If This Happened to You: What to Do First
- Request your records immediately: arrest report, breathalyzer results, citations, and any dismissal paperwork. These don’t stay available forever.
- Preserve your own footage. Dashcam and phone video can be overwritten or deleted; save it the moment you suspect a legal issue.
- Don’t wait for the criminal case to fully close before talking to a civil rights attorney. Notice deadlines under tort claims acts run independently and are often shorter than people expect.
- Look specifically for Section 1983 / Fourth Amendment experience, not just general personal injury practice.
- Treat any headline dollar figure skeptically. A “$1 million claim” is a demand, not an award. Actual damages are tied to documented harm, and punitive damages require proof of malicious or reckless conduct.
Final Thoughts
The Levi Trumbull lawsuit isn’t notable because it’s unusual. False arrest and probable cause disputes happen regularly. It’s notable because the facts are unusually clean: a zero result on the one test the arrest was supposedly built around, charges that collapsed when the officer didn’t show up, and a person who, by all public accounts, simply exercised rights he was legally entitled to use.

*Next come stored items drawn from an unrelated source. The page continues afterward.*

{"compound": "double perovskite Sr2ScTaO6", "space_group": "P2_1/c", "method": "r²SCAN", "ρ [g/cm³]": 6.30, "energy relative to competing phases [meV atom⁻¹]": -76, "atomisation energy per atom [eV per atom]": 6.76}
{"compound": "Ag2CdSnS4", "space_group": "Pm", "system": "start: HSE06", "method": "G0W0 from HSE06", "minimum direct G0W0 band gap (HSE06 starting point) [eV]": 0.76, "smallest vertical gap relative to the band gap E_g, both from HSE06-based G₀W₀ [eV]": 0.00}
{"compound": "HfCoZn", "space_group": "Imma", "method": "r²SCAN", "ρ [g/cm³]": 11.30, "energy relative to competing phases [meV atom⁻¹]": 78, "atomisation energy per atom [eV per atom]": 4.42, "density of states at the Fermi energy [per eV per atom]": 0.60}
{"compound": "Zr2Mo2C3", "space_group": "C2/m", "method": "r²SCAN", "ΔH_f [eV per atom]": -0.6}
{"compound": "GaGe2Sb", "space_group": "I-42d", "method": "r2SCAN+rVV10", "incompressibility [GPa]": 60}
{"compound": "CdBeTe2", "space_group": "I-42d", "method": "HSE06+D3", "ΔH_f [eV per atom]": -0.4}
{"compound": "Pd4AlSi", "space_group": "Pmc2_1", "method": "r²SCAN", "ρ [g/cm³]": 9.30, "energy relative to competing phases [meV atom⁻¹]": 1, "atomisation energy per atom [eV per atom]": 4.87, "density of states at the Fermi energy [per eV per atom]": 0.21}
{"compound": "LiMg2GaS4(110)", "space_group": "I-42m", "method": "r2SCAN+rVV10", "ionization potential (semilocal DFT) [eV]": 6.78, "EA (semi-local DFT) [eV]": 2.94}
{"compound": "DyNbO4(001)", "space_group": "I4_1/a", "method": "the study of adsorption in HSE06+D4 (starting from r2SCAN's structures)", "ΔE_ads(OH) at the HSE06-D4 level [eV]": 1.652}
{"compound": "AgBSe2", "space_group": "I-42d", "system": "Zn on B's site", "method": "the study of a defect (r2SCAN, against HSE06's band edges)", "defect formation energy at mid-gap under the most favorable growth conditions [eV]": -0.42}
{"compound": "melilite-type Y2Be2GeO7", "system": "V_Be^×", "method": "r²SCAN", "change in net magnetic moment per vacancy [μ_B]": 0.00}
{"compound": "L12 Ag3In(221)", "method": "r²SCAN", "surface energy γ [J/m2]": 0.8}
{"compound": "ZrCuZn5", "space_group": "Pnma", "method": "r²SCAN", "V/N [Å³/atom]": 15}
{"compound": "In2GaP3(101)", "space_group": "I-4m2", "method": "r²SCAN", "remark": "may be polar", "surface energy γ [J/m2]": 1.0}
{"compound": "Zr3NbC4", "space_group": "R-3m", "system": "Ga_i", "method": "r²SCAN", "remark": "with one C atom pushed out of its site, with the framework broken", "Ga binding energy (one added atom) [eV]": -4.97}
{"compound": "Ga3SiCN3(013)", "space_group": "Pm", "method": "r²SCAN", "surface energy γ [J/m2]": 2.2}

Simulation summary

H2 on (CH3)3CN-precovered Mo(110) (2.9 (CH3)3CN/nm²), cell cross-section 1.75 nm^2; rev-vdW-DF2 (remark: this method missed its lab check on clean surfaces; an adsorbed state may be short-lived; it may split as it lands; the clean surface's cell may differ in width); weakening of adsorption relative to the clean surface (positive if weaker) 0.03 eV
Ru(cymene)(chd) adsorbed on Ru(0001) precovered with 3.8 NH per nm², 1.59 nm² cell, chd: 1,3-cyclohexadiene, cymene: p-cymene; RPBE//rev-vdW-DF2 (remark: the same calculation in rev-vdW-DF2 missed its lab check on clean surfaces; it binds differently on the clean surface); weakening of adsorption relative to the clean surface (positive if weaker) -0.57 eV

At the HSE06 level, hexagonal Na3P (P63/mmc) shows a computed Eg^dir of 1.105 eV.
According to PBE, Nb2AlC MAX phase (P63/mmc) (+3.6% uniaxial strain along [0001], other dimensions held) has a D(E) averaged from about 0.2 eV below to about 0.2 eV above EF of 0.424 states/eV per atom, a ΔE vs. the undeformed cell of 15.99 meV per atom and an axial stress under uniaxial loading (tensile positive) of 9.585 GPa.
According to WC, the Y-Zn compound YZn (Pm-3m) (on the lattice of YCd) has a D(E) averaged from about 0.2 eV below to about 0.2 eV above EF of 1.133 states/eV per atom and a ⟨vF⟩ of 3.188 10⁵ m/s.
At the PBEsol level, AuGa2 (Fm-3m) shows an E_form of -0.25 eV/atom.
According to WC, rock-salt TiN (Fm-3m) (at 2.5 GPa) has a D(E) averaged from about 0.2 eV below to about 0.2 eV above EF of 0.401 states/eV per atom and a ⟨vF⟩ of 7.332 10⁵ m/s.
Measurements on SrPb3 (P4/mmm) find a volume of 30.84 Å³/atom (diffraction). According to SevenNet-0 (machine-learned potential), the Sr-Pb compound SrPb3 (Pm-3m) has a volume per atom of 32.0 Å3/atom.
In the lab, AlN (P63mc) shows a band gap of 6.2 eV (wurtzite, 298 K). At the revTPSS level, wurtzite AlN (P63mc) shows a computed Eg^dir of 4.109 eV.
According to PET-OMAD-S (machine-learned potential), AlBN2 (R3m) has a volume per atom of 8.2 Å3/atom.
At the r²SCAN level, titanium tantalum carbide (TiTaC2) (P4/mmm) (on the lattice of ZrTaC2) shows a computed Eg of 0.00 eV.
When ZnO (P63mc) is measured, the volume is 11.90 Å³/atom (298 K, diffraction). According to SevenNet-l3i5 (machine-learned potential), zinc oxide (ZnO) has a volume per atom of 12.4 Å3/atom.
At the PBE level, hcp Y (+0.5% biaxial strain in the (0001) plane) shows a D(E) averaged from about 0.2 eV below to about 0.2 eV above EF of 1.927 states/eV per atom and a ⟨vF⟩ of 2.638 10⁵ m/s.
Experimentally, BN (zincblende, F-43m) at ambient pressure has a band gap of 6.4 eV (300 K, indirect). According to GW (G0W0@PBE), c-BN (at 2 GPa) has a computed Eg of 6.13 eV.
According to PBEsol, AgZn (Fd-3m) has a D(E) averaged from about 0.2 eV below to about 0.2 eV above EF of 0.245 states/eV per atom, a ⟨vF⟩ of 14.16 10⁵ m/s, a C11 of 105.8 GPa, a C12 of 113.6 GPa and a C44 of 49.49 GPa.
When TaB2 (P6/mmm) is measured, the volume is 8.93 Å³/atom (diffraction). At the PBE level, AlB2-type TaB2 (P6/mmm) shows a volume per atom of 9.2 Å3/atom.
As measured, LiI (Fm-3m) has a = 6.012 Å (300 K) and a density of 4.061 g/cm³ (single crystal, 298 K). According to PBEsol, cubic LiI has an a-axis length of 5.902 Å, a ρ_calc of 4.323 g/cm^3, a mean nearest-neighbor separation of 2.951 Å, a minimum first-shell distance around I of 2.951 Å and a maximum first-shell bond length around iodine of 2.951 Å.
According to r2SCAN+SOC, β1-Cu3Al has a volume per atom of 12.1 Å3/atom.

Calculated properties

According to r²SCAN, CaPdSn (space group Pnma) (r2SCAN structure, axes b < a < c) has a ballistic conductance per unit area across the (111) plane of 0.388 ×10¹⁵ S/m².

Whether or not a federal complaint is ever filed, the case is a clear illustration of how Fourth Amendment protections, probable cause standards, and Section 1983 liability intersect with an ordinary traffic stop, and why early legal advice matters more than people think.
Frequently Asked Questions
What is the Levi Trumbull lawsuit about?
It centers on a March 29, 2025 traffic stop in Frederick County, Maryland, where Trumbull was arrested on suspicion of DUI despite a breathalyzer reading of 0.00. The related citations were dismissed on May 8, 2025, and a notice of intent to sue for $1 million in civil rights damages has since been filed.
Has the Levi Trumbull lawsuit actually been filed in court?
Not as of this writing. What’s been filed is a notice of intent to sue, a required pre-litigation step under Maryland’s Local Government Tort Claims Act. The case remains in the pre-litigation phase, with no confirmed federal complaint in court dockets.
Can police arrest someone for DUI with a 0.00 BAC?
Yes, legally, because DUI laws also cover drug impairment. A zero alcohol reading doesn’t automatically invalidate an arrest, but it eliminates the alcohol-based justification and significantly weakens that part of the government’s case.
Who was the arresting officer in the Levi Trumbull case?
Public reporting identifies the arresting officer as Deputy Christian Roush of the Frederick County Sheriff’s Office. Roush did not appear at the May 8, 2025 hearing, resulting in automatic dismissal of the citations.
What is a notice of intent to sue?
It’s a formal written notice sent to a government agency before a lawsuit can be filed against it, required under Maryland’s Local Government Tort Claims Act. It preserves the claim and starts certain procedural clocks, but it is not itself a lawsuit.